6. Jesus called such men hypocrites (literally, “actors”) because they were always finding fault with other people but never with themselves and pretended to love and worship God when they really intended to make themselves appear holier than others.

7. Jesus says sin and filth starts in the heart when we allow the devil, the world, and our own sinful nature to plant evil inside of us.  We are dirty due to our sinful hearts.  Then we become even more unclean when we embrace evil ideas and expose them to the rest of the world by what we say and do.  (The Pharisees exemplified this when they plotted and worked to kill Jesus, while claiming to be especially religious men.)

Putting your faith into action
“Tradition, tradition!” sings Tevye in “Fiddler on the Roof.” Giving traditions abound in congregations everywhere.
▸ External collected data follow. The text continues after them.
amorphous Al75Si14Y11 oxide by ML-r²SCAN+rVV10 (remark: a learned potential made the glass) -> formation energy per atom (E_form) -3.26 eV per atom
Ti2BBi (Pmmn) by ML-r²SCAN+rVV10 -> G-modulus 40.9 GPa
Ti2AlC/AlGaN2 (000-1) Schottky contact by ML-r²SCAN with HSE06 band edges (remark: this method failed a lab check) -> n-SBH 0.86 eV
RhO2/ZnO (10-10) Schottky contact by ML-DFT-r2SCAN -> specific interfacial energy 1.48 J/m²
magnesium monosulfide (MgS) (R3m, #160), nitrogen on the sulfur site (N_S) by ML-DD-RSH-CAM (remark: further charges may be stable) -> (0/1-) charge transition level above the VBM 2.09 eV
monolayer ZrS3 on PdBi2 by ML-r²SCAN+rVV10 -> energy per unit area to separate the interface into unrelaxed slabs 0.36 J/m²
interface between Be (0001) and NaTaO3 (001) by ML-r²SCAN+rVV10 with HSE06 band edges -> n-SBH 0.10 eV
amorphous zinc gallium indium oxide (Ga/(Zn+Ga+In) = 0.29, In/(Zn+Ga+In) = 0.25) by ML-r²SCAN+rVV10 (remark: a learned potential made the glass) -> formation energy per atom (E_form) -1.74 eV per atom
amorphous silicon lanthanum scandium oxynitride (Si0.62La0.21Sc0.17O1.316N0.329) by ML-DFT-HSE06 (remark: a learned potential made the glass) -> estimated E_g (with band tails) 4.60 eV
Ba2B4Se13 (P21/c, #14), phosphorus on the selenium site (P_Se), in the growth regime where the defect forms most readily by ML-r²SCAN with HSE06 band edges (remark: further charges may be stable) -> defect formation energy at mid-gap 1.38 eV
amorphous SiO2/HfO2 with an oxide layer of 50% Ba and 50% La by ML-DFT-r2SCAN (remark: a learned potential made the glass; this method failed a lab check; the HfO2 is largely crystalline) -> change in threshold voltage -1.063 V
PdIn/ZnO (000-1) Schottky contact by ML-r²SCAN with HSE06 band edges (remark: this method failed a lab check) -> n-SBH 0.43 eV
In0.0625Al0.8125Ga0.125As/AlAs on InP(001) by ML-HSE06 + SOC (remark: this method failed a lab check) -> valence band offset E_v(In0.0625Al0.8125Ga0.125As) − E_v(AlAs) 0.10 eV
Ca2NiZn3Ga4 (P-4m2, #115) by ML-DFT-r2SCAN -> G-modulus 29.9 GPa
Sr3Th2Sn3GeO15 (C2/c, #15) by ML-r²SCANh -> static dielectric constant ε_0 16.1
monolayer WSSe (S side down) on AuIn2(111) by ML-r²SCAN+rVV10 -> energy per unit area to separate the interface into unrelaxed slabs 0.42 J/m²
Predictions of a model fitted to DFT for known or invented materials

When amorphous (La₂O₃)₀.₄₀₈(TiO₂)₀.₄₃₇(ZrO₂)₀.₁₅₅ is calculated with ML-r2SCAN+rVV10 (remark: a learned potential made the glass), the ρ is 5.59 g/cm^3. We ran ML-r2SCAN+rVV10 on amorphous Al67Mo33 oxide (remark: a learned potential made the glass) and found that its ρ is 4.19 g/cm^3. When amorphous Co57B37Al6 is calculated with ML-DFT (r2SCAN) (remark: a learned potential made the glass), the ρ is 7.38 g/cm^3. When amorphous (SiO₂)₀.₆₁₁(Al₂O₃)₀.₂₇₁(Na₂O)₀.₁₁₈ is calculated with ML-r2SCAN+rVV10 (remark: a learned potential made the glass), the ρ is 2.47 g/cm^3. We ran ML-r2SCAN+rVV10 on amorphous (ZrO₂)₀.₈₈₃(Ga₂O₃)₀.₁₀₁(Nb₂O₅)₀.₀₁₇ (remark: a learned potential made the glass) and found that its ρ is 5.45 g/cm^3. We ran ML-r2SCAN+rVV10 on amorphous (In₂O₃)₀.₅₀₈(Ga₂O₃)₀.₁₃₁(ZnO)₀.₁₉₇(SnO₂)₀.₁₆₄ (remark: a learned potential made the glass) and found that its ρ is 6.52 g/cm^3. We ran ML-r2SCAN+rVV10 on amorphous (In₂O₃)₀.₁₇(GeO₂)₀.₃₂₇(ZnO)₀.₃₁₆(HfO₂)₀.₁₈₇ (remark: a learned potential made the glass) and found that its ρ is 6.35 g/cm^3. When amorphous (Al₂O₃)₀.₇₆(Y₂O₃)₀.₂₄ is calculated with ML-r2SCAN+rVV10 (remark: a learned potential made the glass), the ρ is 3.70 g/cm^3. When amorphous (HfO₂)₀.₇₉₅(Lu₂O₃)₀.₂₀₅ is calculated with ML-r2SCAN+rVV10 (remark: a learned potential made the glass), the ρ is 9.42 g/cm^3. We ran ML-r2SCAN+rVV10 on amorphous Fe₁₅Te₃₁Se₅₄ (remark: a learned potential made the glass) and found that its ρ is 5.00 g/cm^3. When amorphous Bi71Pb29 oxide is calculated with ML-r2SCAN+rVV10 (remark: a learned potential made the glass), the ρ is 8.23 g/cm^3. When amorphous La₄₇Ta₄₄P₉ is calculated with ML-DFT (r2SCAN) (remark: a learned potential made the glass), the ρ is 9.36 g/cm^3.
Within ML-r2SCAN+rVV10, W$_{2}$B(101) covered by Pd(001) (remark: this method failed a lab check) is found to have a work of adhesion (at most twice the metal's surface energy) of 4.19 J/m².

Within ML-r2SCAN+U, FeB3O6 [Pna21] is found to have a lead of parallel spins over the best other order of -15 meV per magnetic atom.

Within ML-r2SCAN+rVV10, Mg$_{2}$Se$_{4}$Sn [Ama2] is found to have a net magnetic moment of 0.000 μB/atom.

LaNb$_{2}$O$_{8}$Rb$_{3}$ [P2$_{1}$] was studied in ML-r2SCAN, where its largest longitudinal d equals 9.5 pC/N.

Within ML-r2SCAN+rVV10 shifted to the HSE06 gap, Na6Sm2TlAgTeBr18 [P-1] is found to have an onset of direct absorption at 1 per μm of 2.44 eV.

LiPdSb [P6$_{3}$/mmc] was studied in ML-r2SCAN, where its interband ε2 (1 eV) equals 23.3.

Within ML-r2SCAN, FeNiOY [R$\bar{3}$m] is found to have a permittivity at 633 nm (ε1) of 1.4.

Pm-3m NiAl(110) on Pca21 Bi2MoO6(100) was studied in ML-r2SCAN+rVV10 with HSE06 band edges (remark: this method failed a lab check), where its hole barrier equals 2.87 eV.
Learned estimates of DFT results for real and hypothetical materials (not simulated directly).

When Se replacing Sb in Y3Cu3Sb4 (space group I-43d, No. 220) is calculated with ML-HSE (remark: further charges may be stable), the ε(1−/0) − E_v is 0.85 eV.

We ran ML-HSE on Al replacing Si in orthorhombic Ru2Si3 (remark: further charges may be stable) and found that its ε(1−/0) − E_v is 0.00 eV.

When Ta replacing vanadium in BaAg2MgV2O8 (space group P-3, No. 147) is calculated with ML-r²SCAN with HSE06 band edges (remark: further charges may be stable), the ε(1−/0) − E_v is 3.76 eV.

We ran ML-HSE on Li replacing Zn in ZnBeGe2N4 (space group I-4, No. 82) (remark: further charges may be stable) and found that its ε(1−/0) − E_v is 0.46 eV.

When Mg on Ga's site in Mg2GaAsN4 (space group Pmn21) is calculated with ML-HSE (remark: further charges may be stable), the ε(1−/0) − E_v is 0.56 eV.

We ran ML-r²SCAN with HSE06 band edges on a Sr-on-Al antisite defect in SrAl2O4 (space group P2_1/m, No. 11) (remark: further charges may be stable) and found that its ε(1−/0) − E_v is 1.62 eV.

When O replacing Se in ScPSe3S (space group P-1, No. 2) is calculated with ML-r²SCAN+rVV10 with HSE06 band edges (remark: further charges may be stable), the ε(1−/0) − E_v is 2.01 eV.

We ran ML-HSE on vanadium replacing Ta in SrTaF7 (space group P2_1/m, No. 11) (remark: further charges may be stable) and found that its ε(1−/0) − E_v is 4.10 eV.

We ran ML-r²SCAN with HSE06 band edges on Ge on P's site in MnP4 (space group P-1) (remark: further charges may be stable) and found that its ε(1−/0) − E_v is 0.17 eV.

We ran ML-HSE on B on Ca's site in CaB4S7 (space group Pmn21) (remark: further charges may be stable) and found that its ε(1−/0) − E_v is 1.77 eV.

We ran ML-HSE on interstitial As in Al14In7HgAs23 (space group Pccn, No. 56) (remark: further charges may be stable) and found that its ε(1−/0) − E_v is 0.80 eV.

When a vacancy on the S sublattice in BaGeSnS4 (space group P2_1/m, No. 11) is calculated with ML-r²SCAN+rVV10 with HSE06 band edges (remark: further charges may be stable), the ε(1−/0) − E_v is 2.16 eV.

Some seek member pledges. Some always conduct a fall stewardship campaign. Even the way we take the offering in church can be a tradition that no one had better mess with. Our reading warns us that traditions need to be periodically evaluated to see whether they still get the results that please God and serve the church. Churches surely want to do things decently and in order, but tradition for tradition’s sake can send us in a wrong direction when it comes to understanding or teaching truths of Scripture. Conversely, traditions that bring honor and give a witness to Christ are to be retained. The question to ask is whether the tradition is one proclaimed or prescribed by Scripture, or whether it is a human invention for purely human purposes. And sometimes Scripture commands that we abandon rules or traditions that outlive their purpose or clash with a new command of God. The change in dietary habits for the Jews that Jesus suggests in our text was hard for them to swallow. We know from the book of Acts that Peter had the hardest time in giving up this tradition, but finally obeyed God’s command. As God’s stewards we want to be sure that our way of managing all of life is in harmony with God’s directives.
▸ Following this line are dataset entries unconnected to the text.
Neural-network predictions for real and hypothetical materials (not first-principles results).

[ML-r2SCAN+rVV10 with HSE06 band edges] Fm-3m Al(111)/P-3m1 CaMg2Sb2(10-11) interface (remark: this method failed a lab check): Ec − EF at the interface = 0.76 eV
[ML-r2SCAN+rVV10 with HSE06 band edges] P63/mmc Zr(10-11)/Pnma YCuS2(100) interface, fit 2 (remark: this method failed a lab check): Ec − EF at the interface = 0.59 eV
[ML-r2SCAN+rVV10 with HSE06 band edges] P-3m1 PtSe2(0001)/P63mc CdS(11-20) interface (remark: this method failed a lab check): Ec − EF at the interface = 0.69 eV
[ML-r2SCAN+rVV10 with HSE06 band edges] Pm-3m YZn(110)/Fd-3m Gd2Ti2O7(110) interface (remark: this method failed a lab check; 4f levels left out): Ec − EF at the interface = 0.51 eV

# ML estimates for real and hypothetical materials (not simulated directly)

[ML-r²SCAN+rVV10] NaNiGa2 in Cmcm: estimated band-gap energy = 0.00 eV
[ML-r2SCAN] HfPd₃In₂ in Cmmm: estimated band-gap energy = 0.00 eV
[ML-rev-vdW-DF2] NaTeAsS in R3̄m: estimated band-gap energy = 0.76 eV
[ML-PBEsol] silver gallium selenide in I4̄2d: estimated band-gap energy = 0.36 eV
[ML-r2SCAN] LiTaZrAl in F4̄3m: estimated band-gap energy = 0.00 eV
[ML-r2SCAN] SrCaNi₄Sn₂₄Pd₄ in P3: estimated band-gap energy = 0.00 eV
[ML-r2SCAN] LiPt₂Al₄ in R3̄m: estimated band-gap energy = 0.00 eV
[ML-r2SCAN] Rb4NpW3O8 in R-3m: estimated band-gap energy = 0.31 eV
[ML-r2SCAN] CdZn₄Te₄Se in Imm2: estimated band-gap energy = 1.56 eV
[ML-r2SCAN] Sc6Ge2C in P21/c: estimated band-gap energy = 0.00 eV
[ML-r²SCAN+rVV10] Sn3Bi2Te3Pb3 in P3112: estimated band-gap energy = 0.00 eV
[ML-r²SCAN+rVV10] SrPbS2 in R-3m: estimated band-gap energy = 2.23 eV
Properties predicted by machine learning for possibly hypothetical materials (not calculations)

Fe(110) on SrMoO4(001) (scheelite structure) by ML-r²SCAN+rVV10 with HSE06 band edges → n-type SBH 0.86 eV
Al2SiO5(101)–Fe(110) interface by ML-r²SCAN+rVV10 with HSE06 band edges → n-type SBH 2.75 eV
ZnTiO3(10−14)–Ir(111) interface by ML-r²SCAN+rVV10 with HSE06 band edges → n-type SBH 1.84 eV
LaGaO3(010)–Pt(001) interface by ML-r²SCAN+rVV10 with HSE06 band edges → n-type SBH 3.30 eV
ZrSiO4(101)–CuPd(110) interface by ML-r²SCAN+rVV10 with HSE06 band edges → n-type SBH 3.42 eV
Re(0001) on SrO(001) (rock salt structure) by ML-r²SCAN+rVV10 with HSE06 band edges → n-type SBH 2.03 eV
KCl(110)–CuAu(101) interface by ML-r²SCAN+rVV10 with HSE06 band edges → n-type SBH 2.98 eV
CaMoO4(112)–Sc(0001) interface by ML-r²SCAN+rVV10 with HSE06 band edges → n-type SBH 0.57 eV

# Neural-network predictions (not simulated directly)

At the ML-r2SCAN+U level, MnSrO2 (space group I4_1/a) (at a temperature of 300 K) shows a lattice thermal diffusivity of 1.01 mm²/s. According to ML-r2SCAN+rVV10, Ag2GaBSe4 (space group I-4) (at 300 K) has a lattice thermal diffusivity of 0.365 mm²/s. At the ML-r²SCAN level, HfAcAsO2 (space group P2/m) (at a temperature of 300 K) shows a lattice thermal diffusivity of 2.85 mm²/s. According to ML-r²SCAN, Nd2HfSe5 (space group Pnma) (at 300 K) has a lattice thermal diffusivity of 1.12 mm²/s. According to ML-r²SCAN, NaTmGeO4 (space group Pnma) (at 300 K) has a lattice thermal diffusivity of 2.15 mm²/s. At the ML-r²SCAN level, Sn2BeLa6S14 (space group P3) (at a temperature of 300 K) shows a lattice thermal diffusivity of 0.86 mm²/s. At the ML-r2SCAN+rVV10 level, RbHo2Ag3Te5 (space group Cmcm) (at 300 K) shows a lattice thermal diffusivity of 0.46 mm²/s. At the ML-r²SCAN level, Lu2Hf2B2RuS2O10 (space group Pmma) (at a temperature of 300 K) shows a lattice thermal diffusivity of 2.11 mm²/s. According to ML-r²SCAN, Ta4Ag2O11 (space group Cc) (at a temperature of 300 K) has a lattice thermal diffusivity of 0.54 mm²/s. At the ML-r²SCAN level, Pd2CuHg7O12 (space group C2) (at a temperature of 300 K) shows a lattice thermal diffusivity of 1.10 mm²/s. According to ML-r²SCAN, Sr6GaAlB6O18 (space group R-3) (at a temperature of 300 K) has a lattice thermal diffusivity of 1.38 mm²/s. According to ML-r²SCAN, NbSr2N3 (space group C2/c) (at a temperature of 300 K) has a lattice thermal diffusivity of 1.17 mm²/s. According to ML-r²SCAN, SiTeSe (space group I4_1/acd) (at a temperature of 300 K) has a lattice thermal diffusivity of 0.82 mm²/s. At the ML-r2SCAN+rVV10 level, TiAg4Se4 (space group I-42m) (at a temperature of 300 K) shows a lattice thermal diffusivity of 0.281 mm²/s. According to ML-r²SCAN, SrBaGeO4 (space group P2_12_12_1) (at a temperature of 300 K) has a lattice thermal diffusivity of 0.63 mm²/s. At the ML-r²SCAN level, Pb6TiO6 (space group Pmn2_1) (at a temperature of 300 K) shows a lattice thermal diffusivity of 1.03 mm²/s.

Machine-learning estimates for real and hypothetical materials

We ran ML-r2SCAN on a (102) slab of tetragonal MgGeAs2 (space group P4_12_12) and found that its ionisation energy is 5.2 eV.
When the (001) surface of K4LiVWO4F8 (space group P21/m) is calculated with ML-r2SCAN+rVV10, the ionisation energy is 6.5 eV.
When the (010) surface of OsIrSnP7 (space group Pc) is calculated with ML-r2SCAN, the ionisation energy is 5.2 eV.
We ran ML-r2SCAN+rVV10 on a (0001) slab of rhombohedral YNaTe2 (space group R-3m) and found that its ionisation energy is 3.3 eV.
When a (110) slab of tetragonal Mg2SiO4 (space group I-42d) is calculated with ML-r2SCAN, the ionisation energy is 7.4 eV.
We ran ML-r2SCAN on a (130) slab of orthorhombic SrMg2O3 (space group Immm) and found that its ionisation energy is 4.2 eV.
When a (311) slab of cubic BiLiRb2F6 (space group Fm-3m) is calculated with ML-r2SCAN, the ionisation energy is 6.0 eV.
When the (112) surface of Zn4TeS3 (space group I-42m) is calculated with ML-r2SCAN, the ionisation energy is 6.0 eV.
We ran ML-r2SCAN on a (001) slab of monoclinic PdLuNaO3 (space group C2/m) and found that its ionisation energy is 3.2 eV.
We ran ML-r2SCAN+rVV10 on a (120) slab of tetragonal Be4ZnSSe4 (space group I-4) and found that its ionisation energy is 6.3 eV.
We ran ML-r2SCAN on a (001) slab of orthorhombic Ca2Li3Cl7 (space group Pbcn) and found that its ionisation energy is 7.8 eV.
We ran ML-r2SCAN+rVV10 on the (101) surface of Ag2Ga2Te3Se (space group C2) and found that its ionisation energy is 5.4 eV.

Predictions of a model fitted to DFT for real and hypothetical materials:

Ca5Pt3 (space group P63/mcm) | ML-r2SCAN+rVV10 | predicted band gap 0.00 eV
CsAgSnAs2 (space group Cmme) | ML-HSE06 hybrid DFT | predicted band gap 0.87 eV
Cd10Cu5Sn3P3 (space group P4/mmm) | ML-r2SCAN meta-GGA | elastic shear modulus 24.8 GPa
La2ScRh4Ga3 (space group P-4m2) | ML-r2SCAN meta-GGA | elastic shear modulus 29.0 GPa
P in Ni at 450 K | ML-r2SCAN meta-GGA | Gibbs free energy of grain boundary segregation -1.07 eV
Be2Ag6PdAu15 (001) surface (space group P-42m) | an ML model of the study of adsorption in HSE06+D4 (starting from r2SCAN's structures) | hydrogen adsorption energy E_ads at the HSE06-D4 level 0.04 eV
I-42d ZnGeP2(100) on P-31m PbSb2O6(10-12) | ML-r2SCAN+rVV10 with HSE06 band edges | hole barrier from ZnGeP2 into PbSb2O6 1.93 eV
Ca4La15Si3Ir17 (space group Cmcm) | ML-r2SCAN meta-GGA | ħω_p 1.82 eV
Sr3GeP4 (121) surface (space group Pnma) | ML-r2SCAN meta-GGA | E_vac − E_VBM 3.57 eV
TlFeV2O8 (space group C2/m) | ML-HSE06 hybrid DFT | predicted band gap 3.27 eV
amorphous Sn0.44Hf0.3Zn0.26O1.74 | ML-r2SCAN meta-GGA (remark: a learned potential made the glass) | low-frequency dielectric constant 16.0
amorphous Si0.24B0.59N0.17 (ρ = 2.115 g/cm³) | ML-r2SCAN+rVV10 (remark: a learned potential made the glass) | formation energy per atom -0.01 eV/atom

A reading from the Book of Concord for Pentecost 15
Our churches have taught that we cannot merit grace or be justified by observing human traditions.  We must not think that such observances are necessary acts of worship. Christ defends the Apostles who had not observed the usual tradition (Matthew 15:3). This had to do with a matter that was not unlawful, but rather, neither commanded or forbidden.  It was similar to the purifications of the Law.  He said in Matthew 15:9, “In vain do they worship Me, teaching as doctrines the commandments of men.”   Therefore, He does not require a useless human service.  He adds, “It is not what goes into the mouth that defiles a person, but what comes out of the mouth; this defiles a person” (Matthew 15:11).  So also Paul, in Romans 14:17, “The kingdom of God is not a matter of eating and drinking but of righteousness and peace and joy in the Holy Spirit,” and in Colossians 2:16, “Let no one pass judgment on you in questions of food and drink, or with regard to … a Sabbath.”  And again, “If with Christ you died to the elemental spirits of the world, why, as if you were still alive in the world, do you submit to regulations—‘Do not handle, Do not taste, Do not touch’ ” [Colossians 2:20–21].  In 1 Timothy 4:1–3 Paul calls the prohibition of meats a teaching of demons.  It is contrary to the Gospel to institute or do such works thinking that we merit grace through them. – Article XXVI ,The Distinction of Meats, paragraphs 21-26, 29

1  Rock of Ages, cleft for me,
Let me hide myself in thee;
Let the water and the blood
From thy riven side which flowed
Be of sin the double cure:
Cleanse me from its guilt and pow’r.

2  Not the labors of my hands
Can fulfill thy law’s demands.
Could my zeal no respite know,
Could my tears forever flow,
All for sin could not atone;
Thou must save and thou alone.

3  Nothing in my hand I bring,
Simply to thy cross I cling;
Naked, come to thee for dress,
Helpless, look to thee for grace.
Foul, I to the fountain fly—
Wash me, Savior, or I die!

4  While I draw this fleeting breath,
When mine eyelids close in death,
When I soar to worlds unknown,
See thee on thy judgment throne,
Rock of Ages, cleft for me,
Let me hide myself in thee!

Text: Augustus M. Toplady, 1740–78, alt.